At the very least, most Hollywood movies are made by white men, meaning we’re entering a difficult phase where those same white men try to decide what non-white men might want to see. There will be growing pains.

Incidentally, this interview was to promote Legend, the movie where Tom Hardy plays twin British gangsters Ronnie and Reggie Kray, which I will definitely be seeing this week at TIFF (just try and stop me, you bastards). Browning plays Reggie Kray’s wife, Franie, in the film. And she’s already earned at least one negative review, from the real-life Franie’s niece, Frances.

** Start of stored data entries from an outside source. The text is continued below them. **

{"formula": "perovskite SrHfO3 with 1 Mg for Sr in 8 formula units", "case": "stress-free, space group Pm, pseudocubic axes a ≤ b ≤ c, single domain at 0 K and fixed strain", "xc": "DFT (PBEsol)", "remark": "the same calculation in r2SCAN+rVV10 missed its lab check", "lowest principal static permittivity": 24.3, "middle principal static permittivity": 27.4, "highest principal static permittivity": 29.8}
{"formula": "anatase cell of 16 TiO2 units in which yttrium replaces 2 of the titanium atoms and 1 oxygen atom is missing", "case": "most stable configuration found, cell and ions fully relaxed, P1 symmetry, ideal anatase axes (a ≤ b), single-domain response at fixed strain, T = 0 K", "xc": "DFT (PBEsol)", "remark": "the same calculation in r2SCAN+rVV10 missed its lab check; the anatase cell is probably only metastable; functionals disagree on whether it's polar; the cell is polar, so this may be a frozen ferroelectric's response", "lowest principal static permittivity": 24.2, "middle principal static permittivity": 48.2, "highest principal static permittivity": 55.4}
{"formula": "rutile TiO2–HfO2 with (110) superlattice ordering", "case": "2 cation layers alternating with 1, unstressed P-1 phase, parent rutile axes with a ≤ b, single-domain state at 0 K, strain held fixed", "xc": "DFT-LDA", "remark": "the same calculation in r2SCAN+rVV10 missed its lab check; the rutile cell can't hold a distortion that may lower it; undoped rutile TiO2 comes out much too soft", "lowest principal static permittivity": 28.0, "middle principal static permittivity": 66.3, "highest principal static permittivity": 164}
{"formula": "rutile cell of 12 TiO2 formula units in which 2 Zn and 4 Ta occupy Ti sites", "case": "lowest arrangement found, stress-free, space group Cmm2, the ideal rutile cell's axes a ≤ b, single domain at 0 K and fixed strain", "xc": "DFT (PBEsol)", "remark": "the same calculation in r2SCAN+rVV10 missed its lab check; undoped rutile TiO2 comes out much too soft", "lowest principal static permittivity": 58.0, "middle principal static permittivity": 58.8, "highest principal static permittivity": 123}
{"formula": "perovskite SrHfO3 with 1 Sr replaced by La and 1 O by N in a supercell of 8 formula units", "case": "lowest-energy config. found, stress = 0, SG Pm, pseudocubic a ≤ b ≤ c, single domain, 0 K, const. strain", "xc": "r²SCAN+rVV10 with PBEsol's Born charges and ε∞", "remark": "this method missed its lab check", "lowest principal static permittivity": 27.5, "middle principal static permittivity": 30.2, "highest principal static permittivity": 30.3}
{"formula": "Be-alloyed rock-salt MgO containing 2 Be in place of Mg per 16 formula units", "case": "one quasi-random cell, (111) film at +2% biaxial strain, space group P1, pseudocubic axes a ≤ b ≤ c, single domain at 0 K and fixed strain", "xc": "DFT-LDA", "remark": "the same calculation in r2SCAN+rVV10 missed its lab check; r2SCAN+rVV10 misses the rise in permittivity seen in real (Be,Mg)O films", "lowest principal static permittivity": 9.76, "middle principal static permittivity": 10.3, "highest principal static permittivity": 10.9}
{"formula": "rutile TiO2–GeO2 with (100) superlattice ordering", "case": "alternating 3 and 1 cation planes, relaxed to zero stress, space group P2/m, ideal rutile axes, single-domain response at constant strain and 0 K", "xc": "r²SCAN+rVV10 with PBEsol's Born charges and ε∞", "remark": "this method missed its lab check; undoped rutile TiO2 comes out much too soft", "lowest principal static permittivity": 42.9, "middle principal static permittivity": 69.8, "highest principal static permittivity": 202}
{"formula": "rutile cell of 16 TiO2 formula units with 2 Ti replaced with Al and 1 O atom removed", "case": "+1% biaxially strained (101) film, most stable arrangement identified, space group P1, axes as in ideal rutile, single-domain state at constant strain and 0 K", "xc": "r²SCAN+rVV10 with PBEsol's Born charges and ε∞", "remark": "this method missed its lab check; the rutile cell can't hold a distortion that may lower it; functionals disagree over twofold along one direction; for one orientation of the dopants; the cell is polar, so this may be a frozen ferroelectric's response; undoped rutile TiO2 comes out much too soft", "lowest principal static permittivity": 70.0, "middle principal static permittivity": 151, "highest principal static permittivity": 377}
{"formula": "rutile cell of 8 TiO2 formula units with 2 Ti replaced with Al and 1 O atom removed", "case": "most stable structure found, P1 symmetry, monodomain (101) film epitaxially constrained to IrO2, axes referred to ideal rutile, evaluated at fixed strain and 0 K", "xc": "DFT-LDA", "remark": "the same calculation in r2SCAN+rVV10 missed its lab check; undoped rutile TiO2 comes out much too soft", "lowest principal static permittivity": 28.1, "middle principal static permittivity": 35.6, "highest principal static permittivity": 69.8}
{"formula": "rutile cell of 8 TiO2 formula units in which 1 Ga and 1 P occupy Ti sites", "case": "lowest-energy configuration found, relaxed to zero stress, space group P1, ideal rutile axes with a ≤ b, single domain at 0 K and constant strain", "xc": "DFT (PBEsol)", "remark": "the same calculation in r2SCAN+rVV10 missed its lab check; functionals give different space groups; the cell is polar, so this may be a frozen ferroelectric's response; undoped rutile TiO2 comes out much too soft", "lowest principal static permittivity": 78.9, "middle principal static permittivity": 82.4, "highest principal static permittivity": 88.9}
{"formula": "perovskite SrTiO3 with 1 Sr replaced by La and 1 Ti by Al in a supercell of 4 formula units", "case": "lowest arrangement found, (110) film clamped to the lattice of SrRuO3, space group P1, pseudocubic axes a ≤ b, single domain at 0 K and fixed strain", "xc": "DFT (PBEsol)", "remark": "the same calculation in r2SCAN+rVV10 missed its lab check; functionals disagree on how polar it is; for one orientation of the dopants; the cell is polar, so this may be a frozen ferroelectric's response; omits the quantum motion that keeps real SrTiO3 non-polar", "lowest principal static permittivity": 81.2, "middle principal static permittivity": 113, "highest principal static permittivity": 171}
{"formula": "BaTiO3 perovskite with 1 Ca on Ti sites and 1 oxygen vacancy per 8 f.u.", "case": "lowest-energy config. found, stress = 0, SG Pm, pseudocubic a ≤ b ≤ c, single domain, 0 K, const. strain", "xc": "DFT-LDA", "remark": "the same calculation in r2SCAN+rVV10 missed its lab check; a lower form of the perovskite cell exists; a very soft mode makes the permittivity uncertain along one axis; functionals give different space groups; the cell is polar, so this may be a frozen ferroelectric's response", "lowest principal static permittivity": 26.2, "middle principal static permittivity": 28.0, "highest principal static permittivity": 310}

“I could feel my daughter sitting next to me throughout that film and I could feel her sobs. [Franie] provided the narration throughout the film sounding common as muck and looking like a little two-bit trollope. [TheIndependent]

Oh well, everyone’s a critic.

I’m not sure what’s most charmingly British about this, the fact that a newspaper went to the dead woman’s niece for comment, the fact that they’re both named “Frances,” or that her scathing critique included the phrases “two-bit trollope” and “common as muck.”

The woman says she’s quit her job from the anxiety and stress of the film, so try not to think about that while you’re watching Tom Hardy play his own twin.

Oh man, I can’t wait. As a white male, Tom Hardy playing his own psychotic twin is exactly what I want to watch.